Read the blog post on Node.js and answer these questions from it.
1. On what date was the post published?
2. Which widget did Tom demonstrate?
3. Which engine does Node.js use under the hood?

» **EXTRACTED TEXT**:
┌──

I Am Not Charles


W2E Day 3: Morning Presentations

Posted in the Kitchen,the Living Room by Joe on September 30, 2010
Tags: , , , ,

JavaScript is the New Black – Why Node.js is Going to Rock Your World
by Tom Hughes-Croucher of Yahoo

Node is a Javascript interpreter that’s getting a lot of buzz. Basically it acts the same as a Python or Perl runtime (or as Tom said repeatedly, “Python or Ruby” – not a Perl fan apparently, which earns him some points with me), letting you run Javascript without a browser and putting it on the same level as the popular desktop or server-side scripting languages.

I’ve been wanting this for years: Javascript is a well-designed, powerful language with clean syntax, and there’s no reason it should be limited to embedding in browsers. And because it has a 100% lock on browser scripting, pretty much everybody has to learn it at some point anyway, so why switch back and forth between scripting languages for other tasks?

Tom makes this point more strongly, pointing out a huge number of job postings for Javascript programmers: web sites are now so complex that companies are not just hiring visual designers and expecting them to slap on some Javascript copied from a web site, they’re hiring full-fledged developers to code up their sites. Using Javascript on the server lets these developers write both back-end and front-end code rather than needing a separate team for each.

I don’t think this is a 100% win: every serious programmer should learn several languages so that they can distinguish the philosophy and structure of programming in general from the quirks of their particular language, so a pure Javascript developer who can’t pick up whatever language is being used on the server side isn’t much of a developer at all. But as long as you remain proficient in several languages – especially if they come from different paradigms – having to switch back and forth during day to day tasks which should be related does slow you down, so artificially limiting Javascript to the browser is a penalty even if it does help to discourage laziness.

The other big benefit touted by Tom is code reuse – which is a 100% win. There is often logic duplicated between client and server – form validation is a big example – and using Javascript on the server lets you use the exact same code, rather than having to rewrite the same algorithm in two different languages, a huge source of bugs. In fact, using Javascript on the server enables shared logic at a level that would be infeasible if it had to be written twice: consider a page that writes a lot of its HTML dynamically through Javascript. In a technique Tom refers to as “Progress Enhancement”, the first pass is done on the server, using the complete widget set and dynamic logic used on the client, so that as soon as the HTML is received it can be rendered instantly. But the dynamic Javascript is also repeated on the client side so that as the user interacts the page is reconfigured in the browser without going back to the server. (The server-side and client-side code will never be 100% identical, but at least it will have the same base rather than trying to do the same thing twice from scratch.) There is an example of this in the YUI/Express demo, with Yahoo UI widgets rendered first on the server without sacrificing client interaction. Tom demonstrated the Table View widget, which showed up a glitch in this scheme: the spacing generated on the server did not exactly match the client, so the widget originally rendered with header tabs squished together slightly and then spaced them out, leading to a slight UI flash. This is ugly and needs to be addressed (although I don’t know if it’s a systemic problem or just because the simplistic demo didn’t include any codeb to deal with it.) Still, that split second when the initial layout was flashed would have been blank without server-side rendering.

Under the hood, Node.js uses Google’s V8 engine and contains a non-blocking, event-driven HTTP server written in 100% Javascript which compares in performance with nginx. The performance graphs Tom showed were impressive and it seems to scale quite well (far better than Apache, for instance.) One big hole right now is that HTTPS support is sketchy, but this is being worked on.

└──

» **DATASET CONTENT**:

┌──

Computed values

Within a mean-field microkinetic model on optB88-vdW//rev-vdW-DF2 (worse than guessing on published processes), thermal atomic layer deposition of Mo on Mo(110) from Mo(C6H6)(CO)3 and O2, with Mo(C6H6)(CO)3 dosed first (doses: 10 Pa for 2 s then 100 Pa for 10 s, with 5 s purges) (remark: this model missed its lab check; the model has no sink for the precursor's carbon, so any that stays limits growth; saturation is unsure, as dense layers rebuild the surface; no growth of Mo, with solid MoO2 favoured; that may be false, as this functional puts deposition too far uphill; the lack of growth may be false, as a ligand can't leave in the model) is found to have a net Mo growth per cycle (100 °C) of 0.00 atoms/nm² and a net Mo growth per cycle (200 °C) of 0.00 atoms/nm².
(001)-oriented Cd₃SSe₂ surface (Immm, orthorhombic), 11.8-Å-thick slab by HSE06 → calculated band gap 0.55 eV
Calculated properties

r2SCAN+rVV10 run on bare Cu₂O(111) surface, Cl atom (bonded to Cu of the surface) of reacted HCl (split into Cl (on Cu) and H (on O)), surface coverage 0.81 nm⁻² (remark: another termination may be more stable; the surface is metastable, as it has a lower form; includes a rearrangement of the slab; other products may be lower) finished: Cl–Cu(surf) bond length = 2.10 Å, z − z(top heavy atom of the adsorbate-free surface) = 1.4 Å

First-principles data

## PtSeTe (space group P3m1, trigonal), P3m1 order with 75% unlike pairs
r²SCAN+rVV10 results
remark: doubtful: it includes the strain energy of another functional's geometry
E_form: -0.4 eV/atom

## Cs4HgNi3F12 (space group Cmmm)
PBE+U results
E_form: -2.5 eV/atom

└──

» **EXERCISE RESPONSE**:
1. September 30, 2010
2. The Table View widget
3. Google's V8 engine